Perhaps the single largest effect of the Newport Beach-based company's bankruptcy maneuver is that it will force Hughes to wait months, and possibly years, to receive its settlement payment.

"The net effect is that the filing puts an immediate roadblock in Hughes' efforts to collect the settlement," explained David B. Toy, a Los Angeles attorney who represented Hughes during the lawsuit.

William A. Kistler, Hughes Tool's president and chief executive, said that while he was "very disappointed" at Smith's filing, his company was "prepared to work under these kinds of conditions." However, Kistler declined to outline Hughes' contingency plans.

Some analysts said the move would force Hughes to the bargain

ing table to settle the damage award.

Friday's filing came less than 24 hours after U.S. District Judge Harry L. Hupp in Los Angeles released a 65-page rough draft of his order spelling out the extent of damages Hughes is entitled to collect because Smith infringed on its patent for a rubber seal used in a drilling bit. Attorneys, who were still calculating the exact damage award late Friday, estimated that the final settlement would be between $202 million and $205 million.

Hupp's move Thursday afternoon signaled that he was ready to enter a final judgment against Smith. The final ruling would have thrown Smith into default on $260 million in bank loans and hindered its ability to manage its operations because it would have made the settlement to Hughes immediately payable.

Ronald J. Trost, Smith's bankruptcy attorney from the Los Angeles firm of Sidley & Austin, confirmed that Hupp's pending ruling prompted the bankruptcy filing. "We couldn't pay a $200-million judgment today," he said.

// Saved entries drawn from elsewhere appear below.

Crystal & Symmetry & Case & experiment & Theory & Result \\
\hline
AlB2NSb2 & P3m1 & - & - & LDA & frequency of the lowest Γ-point optical mode (negative values denote imaginary frequencies) 67.05 cm^-1 \\
cobalt phosphosulfide & Pmn2_1, #31 & - & - & PET-OMat-S (machine-learned potential) & frequency of the lowest Γ-point optical mode (negative values denote imaginary frequencies) 189.9 cm^-1 \\
Hf2Cu2GeSiSb2 & P-4m2 & - & - & GGA-PBEsol & frequency of the lowest Γ-point optical mode (negative values denote imaginary frequencies) 61.99 cm^-1 \\
HfAuAg & I4mm, #107 & - & - & HSE & frequency of the lowest Γ-point optical mode (negative values denote imaginary frequencies) 98.74 cm^-1 \\
Hg3Zn4S3Te4 & R3m, #160 & - & - & PET-OMat-S (machine-learned potential) & frequency of the lowest Γ-point optical mode (negative values denote imaginary frequencies) 17.00 cm^-1 \\
Cd8S6TeSe & Pm & - & - & SevenNet-0 (machine-learned potential) & frequency of the lowest Γ-point optical mode (negative values denote imaginary frequencies) 31.65 cm^-1 \\
Mo2CoNi2Si4 & P3m1, #156 & - & - & PET-OMat-S (machine-learned potential) & frequency of the lowest Γ-point optical mode (negative values denote imaginary frequencies) 106.6 cm^-1 \\
Sr3Mg3In2Ga & P-62m, #189 & - & - & PET-OMAD-S (machine-learned potential) & frequency of the lowest Γ-point optical mode (negative values denote imaginary frequencies) 60.98 cm^-1 \\
Mg2ZnO3 & I4/mmm & -0.5% biaxial strain in the (100) plane & - & GGA-PBEsol & frequency of the lowest Γ-point optical mode (negative values denote imaginary frequencies) 159.8 cm^-1; orientationally averaged electronic relative permittivity εr,∞ 3.825; orientationally averaged refractive index in the long-wavelength limit 1.956 \\
Pd6Mg2B & Fm-3m, #225 & - & - & MACE-MPA-0 (machine-learned potential) & frequency of the lowest Γ-point optical mode (negative values denote imaginary frequencies) 67.32 cm^-1 \\
RbZnP & P-6m2, #187 & - & - & PET-MAD-S 1.6 (machine-learned potential) & frequency of the lowest Γ-point optical mode (negative values denote imaginary frequencies) 83.47 cm^-1 \\
Sc4GeAsTe2 & P2/m, #10 & - & - & GGA-PBEsol & frequency of the lowest Γ-point optical mode (negative values denote imaginary frequencies) 80.02 cm^-1 \\
W2Ru7Pt & P3m1, #156 & - & - & GGA-PBEsol & frequency of the lowest Γ-point optical mode (negative values denote imaginary frequencies) 44.66 cm^-1 \\
WMoO6 & R3m & - & - & PET-MAD-S 1.6 (machine-learned potential) & frequency of the lowest Γ-point optical mode (negative values denote imaginary frequencies) -51.62 cm^-1 \\
C28H14Cl2N4 & P-1, #2 & - & - & r2SCAN+D3(BJ) & frequency of the lowest Γ-point optical mode (negative values denote imaginary frequencies) 48.73 cm^-1 \\
Co3PdNi2 & P3m1, #156 & - & - & EAM (force field) & frequency of the lowest Γ-point optical mode (negative values denote imaginary frequencies) 59.14 cm^-1 \\
InGaSeTe & R3m & - & - & r2SCAN+D3(BJ) & frequency of the lowest Γ-point optical mode (negative values denote imaginary frequencies) 16.97 cm^-1 \\
GeSeTe & - & isolated sheet, under an in-plane biaxial strain of -0.5% & - & SOGGA & frequency of the lowest Γ-point optical mode (negative values denote imaginary frequencies) 77.90 cm^-1 \\
antifluorite magnesium silicide & - & under uniaxial strain of +2.4% in the [111] direction & - & PBEsol+D3(BJ) & frequency of the lowest Γ-point optical mode (negative values denote imaginary frequencies) 276.6 cm^-1 \\
RbO4Cl & P4_2/nmc, #137 & - & RbO4Cl (rhombic): refractive index 1.4701 (single value listed) & GGA-PBEsol & frequency of the lowest Γ-point optical mode (negative values denote imaginary frequencies) 38.57 cm^-1; orientationally averaged electronic relative permittivity εr,∞ 2.197; orientationally averaged refractive index in the long-wavelength limit 1.482; double refraction (ne − no) 0.001 \\
Hf2FeCu & P4/mmm, #123 & - & - & GGA-PBEsol & frequency of the lowest Γ-point optical mode (negative values denote imaginary frequencies) 78.22 cm^-1 \\
ZnIn2PbAs4 & I-42m, #121 & - & - & r²SCAN & frequency of the lowest Γ-point optical mode (negative values denote imaginary frequencies) 52.41 cm^-1 \\
TiAgCo2 & P4/mmm & - & - & GGA-PBEsol & frequency of the lowest Γ-point optical mode (negative values denote imaginary frequencies) 114.7 cm^-1 \\
MnFeCoNi5 & Amm2 & - & - & MACE-MPA-0 (machine-learned potential) & frequency of the lowest Γ-point optical mode (negative values denote imaginary frequencies) 143.4 cm^-1 \\
FeCuO3 & R-3, #148 & - & - & GGA-PBEsol & frequency of the lowest Γ-point optical mode (negative values denote imaginary frequencies) 135.4 cm^-1 \\
MoAl8 & I4/mmm, #139 & - & - & PET-OMat-S (machine-learned potential) & frequency of the lowest Γ-point optical mode (negative values denote imaginary frequencies) 106.3 cm^-1 \\
ZrCoNiCu & Pmmm & - & - & HSE & frequency of the lowest Γ-point optical mode (negative values denote imaginary frequencies) 145.1 cm^-1 \\
FeGaZn & Pmmm, #47 & - & - & MACE-MPA-0 (machine-learned potential) & frequency of the lowest Γ-point optical mode (negative values denote imaginary frequencies) 121.6 cm^-1 \\
ZrHfSe2Te2 & P2/m, #10 & - & - & rVV10 & frequency of the lowest Γ-point optical mode (negative values denote imaginary frequencies) 55.25 cm^-1 \\
lithium aluminum disulfide & I-42d, #122 & - & - & PET-OMat-S (machine-learned potential) & frequency of the lowest Γ-point optical mode (negative values denote imaginary frequencies) 134.2 cm^-1 \\
mercury tungstate & I4_1/a, #88 & - & - & r²SCAN & frequency of the lowest Γ-point optical mode (negative values denote imaginary frequencies) 67.82 cm^-1 \\
VMnGaC & P6_3mc, #186 & - & - & MACE-MPA-0 (machine-learned potential) & frequency of the lowest Γ-point optical mode (negative values denote imaginary frequencies) 91.57 cm^-1 \\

In its filing with the court, Smith said its directors voted on Feb. 24 to file for Chapter 11 after discussions with its 20 largest creditors, many of whom supported the filing. Furthermore, Loren Carroll, chief financial officer, said in a sworn statement, "I received the impression . . . that some of our banks were considering the filing of an involuntary Chapter 11 petition . . . to prevent Hughes and other creditors from obtaining liens."

Stock Down 87.5 Cents

Trading in Smith stock was halted by officials of the New York Stock Exchange just after noon Eastern time as news of the bankruptcy action was disseminated. The issue had lost just 25 cents a share on light volume before trading was halted. But after trading resumed at about 3 p.m. EST, Smith's shares fell to $1.875 a share, down 87.5 cents for the day.

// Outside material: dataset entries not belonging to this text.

Calculated properties

DFT-r2SCAN predicts that ordered Y3Sc0.5Ga0.5N4 [P2/m] (-1.5% biaxial strain in the (001) plane) has a unit-cell parameter a of 5.819 angstrom, a b lattice parameter of 3.321 angstrom, a c lattice constant of 11.19 angstrom, a theoretical density of 5.915 g/cm3, an average nearest-neighbor distance ⟨dNN⟩ of 2.336 angstrom and a minimum first-shell distance around Sc of 2.274 angstrom.
DFT-PBEsol gives lead metastannate [P4/mbm] an E_form of -1.5 eV atom⁻¹.
DFT-PBEsol predicts that Pt2NiCu2Al5 [Cm] has an E_form of -0.6 eV atom⁻¹.
DFT-HSE06 gives Rb2ScSbS4 [P2/m] a V/N of 26 Å3/atom.
DFT-r2SCAN gives YAgO3 [R-3c] (on the lattice of YCuO3) an average nearest-neighbor distance ⟨dNN⟩ of 2.003 angstrom and an average distance from the Ag site to its 6 nearest neighbors of 1.975 angstrom.
DFT-PBEsol gives Ta3VMn4Co8 [Pm-3m] (+1.5% biaxial strain in the (111) plane, other dimensions held) a net magnetic moment μ of 1.5 Bohr magnetons per atom.
SOGGA11 predicts that TeO3 [P-421c] has a median ħω of optical transitions of 5.588 eV.
TASK predicts that Al2SeSCl2 [Pm] (+1.2% uniaxial strain along [010]) has a median ħω of optical transitions of 9.654 eV.
DFT-r2SCAN predicts that WAu4 [I4/m] (remark: doubtful: the average over energy may be far from the value at the Fermi level itself, and can even change the other way) has a D(E) averaged from about 0.2 eV below to about 0.2 eV above EF of 0.898 states/eV per atom.
DFT-PBEsol gives Sc3HfCo4 [Pmmm] (spins alternating (100) planes) a net magnetic moment μ of 0.0 Bohr magnetons per atom.
GAM predicts that Cs5AgO2Te [P4/mmm] has an elastic stiffness constant C33 of 23.63 GPa, an elastic stiffness constant C44 of 4.84 GPa, a Hill-averaged Poisson ratio of 0.328, a polycrystalline longitudinal sound velocity of 2.411 km s⁻¹, an isotropic aggregate VS of 1.220 km s⁻¹ and a Debye temperature ΘD from the average sound velocity of 116.4 K.
SevenNet-0 (machine-learned potential) gives TlHF2 [R-3m] a lowest zone-centre optic mode frequency (negative when imaginary) of 87.22 1/cm.
DFT-r2SCAN predicts that Mg3Y2LuN3O3 [C2/m] (remark: doubtful) has a directional harmonic mean hole mass ⟨1/mh*⟩⁻¹ of 0.346 m_0.
PBEsol+DMFT gives YNiS3 [Pnma] a maximum PM-phase persistent d-shell moment of 0.163 Bohr magnetons, a max. instantaneous d moment of 1.088 Bohr magnetons and a QP mass enhancement of 1.242.
PBEsol+DMFT gives W2HfVN4 [R3m] a maximum PM-phase persistent d-shell moment of 0.500 Bohr magnetons, a max. instantaneous d moment of 1.768 Bohr magnetons and a QP mass enhancement of 1.351.
PET-OMat-S (machine-learned potential) predicts that Ru2SiGe [P21] has an E_form of -0.4 eV atom⁻¹.
DFT-HSE06 gives TaSn4S6Se4 [P3m1] (remark: doubtful: it includes the strain energy of another functional's geometry) an E_form of -0.5 eV atom⁻¹.
N12 gives Zn2SnAs3 [Cc] (remark: doubtful: it includes the strain energy of another functional's geometry) an E_form of -0.1 eV atom⁻¹.
DFT-PBEsol gives UReB3 [P6_3/mmc] a D(E) averaged from about 0.2 eV below to about 0.2 eV above EF of 0.694 states/eV per atom.
vdW-DF2 predicts that Ga2AlNAs2 [P3m1] has an E_form of -0.2 eV atom⁻¹.
rev-vdW-DF2 gives Mo2V2STe7 [P3m1] (+1% uniaxial strain along [0001]) a unit-cell parameter a of 3.504 angstrom, a c lattice constant of 27.51 angstrom, a theoretical density of 6.922 g/cm3, an average nearest-neighbor distance ⟨dNN⟩ of 2.662 angstrom, a minimum first-shell distance around Mo of 2.726 angstrom and a largest Mo–ligand distance in the first coordination shell of 2.728 angstrom.
DFT-HSE06 predicts that SrTi3O7 [P2_1/m] has a computed Eg of 4.0 eV.
AK13 predicts that ordered Hg0.25Cd0.75Se0.5Te0.5 [R3m] has a computed Eg of 0.9 eV.
BEEF-vdW gives Cu2PbSeTe2 [Cmc2_1] (remark: doubtful: it includes the strain energy of another functional's geometry) an E_form of -0.1 eV atom⁻¹.
DFT-PBEsol gives Ca2GaTaO6 [I4/m] a computed lowest direct band-gap energy E_dir of 4.329 eV.
HISS predicts that Pb2SiC [R3m] (at 0.5 GPa) has a D(E) averaged from about 0.2 eV below to about 0.2 eV above EF of 0.213 states/eV per atom.
PET-OMAD-S (machine-learned potential) gives InBiSe2 [R3m] (R3m order with 55% unlike pairs) an energy difference ΔE with respect to the R3m arrangement having 40% dissimilar-atom pairs of 19.03 meV/atom.
DFT-PBEsol gives NbCu2 [Immm] a theoretical density of 9.008 g/cm3, an average nearest-neighbor distance ⟨dNN⟩ of 2.602 angstrom, a unit-cell parameter a of 2.619 angstrom, a b lattice parameter of 3.928 angstrom, a c lattice constant of 7.886 angstrom and an average distance from the Cu site to its 12 nearest neighbors of 2.674 angstrom.
MACE-MPA-0 (machine-learned potential) gives Y5NiSe4 [I4/m] an arithmetic mean of the Voigt and Reuss shear moduli of 37.78 GPa, a Hill Young's modulus EH of 94.78 GPa, an elastic stiffness constant C11 of 123.0 GPa, an elastic stiffness constant C12 of 36.74 GPa, an elastic stiffness constant C13 of 25.64 GPa and an elastic stiffness constant C33 of 157.9 GPa.
LDA (VWN) predicts that ordered Ta2Se0.25S0.75 [I4mm] (at 6 GPa) has a computed Eg of 0.0 eV.
DFT-r2SCAN predicts that Co6Rh [C2/m] has a net magnetic moment μ of 1.7 Bohr magnetons per atom.
DFT-r2SCAN gives Ag2SnP2 [P-3m1] a theoretical density of 6.716 g/cm3, an average nearest-neighbor distance ⟨dNN⟩ of 2.641 angstrom, a unit-cell parameter a of 3.983 angstrom, a c lattice constant of 7.133 angstrom and an average distance from the Ag site to its 7 nearest neighbors of 2.710 angstrom.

In a prepared statement, Smith Chairman and Chief Executive Jerry W. Neely admitted that the company "initiated the bankruptcy proceedings in order to bring its assets and operations under the protection of the bankruptcy court while it reorganizes its financial affairs."

But while the filing suspends payment of the award and any attempts by Hughes to collect it, Trost said it does not rule out the possibility of an appeal of the award which capped a bitter 14-year battle between the two rivals and is believed to be among the largest in any U.S. patent-infringement case.

The bankruptcy petition, which included some five volumes more than one foot thick, surprised few who had been watching the company. Some analysts had predicted the move since Hupp's initial ruling Feb. 14. Others welcomed it as a wise maneuver to buy time before it has to settle with Hughes.

"This provides for an orderly settlement of affairs," said Philip Meyer, an analyst with Eberstadt Fleming Inc. in New York. "This company is not going out of business. It is going to survive."

Creditors Listed

The company's bankruptcy petition listed assets as of Dec. 31, 1985, of $671.3 million and liabilities of $483.9 million. Although its assets outweigh its debts, Smith would be forced to liquidate a substantial part of its holdings to pay its huge debt to Hughes.

In addition to Hughes, Smith's filing listed its 10 largest creditors as First Fidelity Bank of Newark, N.J., $77.4 million; Chase Manhattan Bank in New York, $58.2 million; Security Pacific National Bank in Los Angeles, $27.4 million; Midland Bank of London, $25.5 million; Bank of America, $19.1 million; Morgan Guaranty Trust Co. of New York, $15.1 million; Amsterdam-Rotterdam Bank, $13.6 million; Royal Bank of Scotland, $12.3 million; Aetna Life & Casualty Insurance Co., $10.8 million, and Banque National de Paris, $10.3 million.